=== TASK GOAL ===
From the text on misclassification rate plots, list every named argument, together with its value, in the mcrPlot call whose result is assigned to "mcrPlot_RF_R".

=== SOURCE TEXT ===
--- START ---
Feature selection on t-test even generates on average worse MCR (0.58) than expected by chance.

<<mcrPlot_RandomData, fig = FALSE, echo = TRUE, term = FALSE>>=
# plot MCR versus number of features
pdf(file = "./graphs/mcrPlot_nlcv_R.pdf", width = 10, height = 5)
  layout(matrix(1:4, ncol = 2), height = c(6, 1, 6, 1))
  mcrPlot_RF_R <- mcrPlot(nlcvRF_R, plot = TRUE, optimalDots = TRUE, layout = FALSE, main = 'RF selection')
  mcrPlot_TT_R <- mcrPlot(nlcvTT_R, plot = TRUE, optimalDots = TRUE, layout = FALSE, main = 'T selection')
  layout(1)
dev.off()
@

\begin{figure}[H]
  \centering
  \includegraphics[width=1.1\textwidth]{./graphs/mcrPlot_nlcv_R.pdf}
  \caption{The mean misclassification rate (mcr) and its standard error for each classification technique
   and number of features, calculated across the runs of the nested loop cross-validation.}
  \label{fig:mcrPlot_nlcv_R}
\end{figure}

%Table \ref{tab:mcrPlot_TT_R} shows, for each classification technique, the optimal number of features
% as well as the associated mean MCR and standard deviation of the MCR values.

%<<RandomData, fig = FALSE, echo = FALSE, results=tex>>=
%xtable(summary(mcrPlot_TT_R), label = "tab:mcrPlot_TT_R",
%		caption="Optimal number of features with associated mean and standard deviation of the MCR.")
--- END ---
=== RECORD EXTRACTS ===
--- START ---
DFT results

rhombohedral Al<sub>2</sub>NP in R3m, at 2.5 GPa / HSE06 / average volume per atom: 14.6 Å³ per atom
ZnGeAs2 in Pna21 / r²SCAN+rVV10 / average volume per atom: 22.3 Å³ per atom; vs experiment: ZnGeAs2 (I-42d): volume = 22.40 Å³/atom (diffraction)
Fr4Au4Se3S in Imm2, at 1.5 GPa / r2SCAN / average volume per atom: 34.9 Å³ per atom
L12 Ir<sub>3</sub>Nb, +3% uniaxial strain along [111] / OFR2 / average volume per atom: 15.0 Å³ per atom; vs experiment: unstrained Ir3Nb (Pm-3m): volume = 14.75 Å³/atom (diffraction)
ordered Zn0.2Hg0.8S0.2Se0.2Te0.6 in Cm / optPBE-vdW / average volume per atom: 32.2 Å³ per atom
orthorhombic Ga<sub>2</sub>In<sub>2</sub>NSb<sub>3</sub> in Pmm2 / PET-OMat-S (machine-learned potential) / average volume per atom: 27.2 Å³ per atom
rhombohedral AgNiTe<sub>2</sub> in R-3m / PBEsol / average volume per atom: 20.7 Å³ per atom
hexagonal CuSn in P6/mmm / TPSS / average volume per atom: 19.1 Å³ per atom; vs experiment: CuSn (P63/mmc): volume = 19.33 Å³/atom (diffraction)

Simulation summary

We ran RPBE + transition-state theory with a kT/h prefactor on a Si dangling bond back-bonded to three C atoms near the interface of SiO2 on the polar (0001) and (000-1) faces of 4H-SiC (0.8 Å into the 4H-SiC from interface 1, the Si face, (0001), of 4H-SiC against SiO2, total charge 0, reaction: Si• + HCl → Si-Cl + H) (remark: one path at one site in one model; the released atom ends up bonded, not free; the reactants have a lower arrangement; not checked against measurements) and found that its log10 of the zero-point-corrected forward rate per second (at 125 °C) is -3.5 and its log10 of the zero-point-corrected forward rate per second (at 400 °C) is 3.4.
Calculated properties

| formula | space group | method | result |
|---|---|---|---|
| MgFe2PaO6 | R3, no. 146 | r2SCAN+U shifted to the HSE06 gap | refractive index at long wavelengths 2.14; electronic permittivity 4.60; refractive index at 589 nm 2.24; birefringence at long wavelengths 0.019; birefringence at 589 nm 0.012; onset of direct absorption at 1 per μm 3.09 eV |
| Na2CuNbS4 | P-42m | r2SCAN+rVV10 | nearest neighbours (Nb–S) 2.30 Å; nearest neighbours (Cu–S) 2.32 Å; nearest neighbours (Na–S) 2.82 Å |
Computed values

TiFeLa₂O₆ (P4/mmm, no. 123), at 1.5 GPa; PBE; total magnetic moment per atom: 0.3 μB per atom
--- END ---
--- START ---
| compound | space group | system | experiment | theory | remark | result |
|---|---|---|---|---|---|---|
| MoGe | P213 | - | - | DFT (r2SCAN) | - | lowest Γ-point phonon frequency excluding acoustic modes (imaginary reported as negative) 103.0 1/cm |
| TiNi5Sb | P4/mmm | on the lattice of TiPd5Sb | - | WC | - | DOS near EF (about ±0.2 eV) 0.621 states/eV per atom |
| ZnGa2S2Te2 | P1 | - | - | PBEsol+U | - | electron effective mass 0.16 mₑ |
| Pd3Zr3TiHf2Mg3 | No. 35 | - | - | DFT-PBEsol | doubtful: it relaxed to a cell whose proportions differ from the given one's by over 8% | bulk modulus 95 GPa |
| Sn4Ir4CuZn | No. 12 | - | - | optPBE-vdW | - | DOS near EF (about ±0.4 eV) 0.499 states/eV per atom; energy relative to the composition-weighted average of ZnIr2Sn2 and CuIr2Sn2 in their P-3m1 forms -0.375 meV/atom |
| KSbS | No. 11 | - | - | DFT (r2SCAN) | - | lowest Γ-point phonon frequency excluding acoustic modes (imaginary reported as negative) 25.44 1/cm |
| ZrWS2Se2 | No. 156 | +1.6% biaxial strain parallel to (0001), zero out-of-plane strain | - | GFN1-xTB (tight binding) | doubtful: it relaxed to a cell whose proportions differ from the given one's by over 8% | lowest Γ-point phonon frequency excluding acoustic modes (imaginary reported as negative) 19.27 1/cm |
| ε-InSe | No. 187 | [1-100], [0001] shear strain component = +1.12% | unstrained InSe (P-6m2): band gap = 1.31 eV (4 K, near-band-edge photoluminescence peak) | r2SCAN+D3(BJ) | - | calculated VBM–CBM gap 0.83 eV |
--- END ---
=== PROBLEM SOLUTION ===
- plot = TRUE
- optimalDots = TRUE
- layout = FALSE
- main = 'RF selection'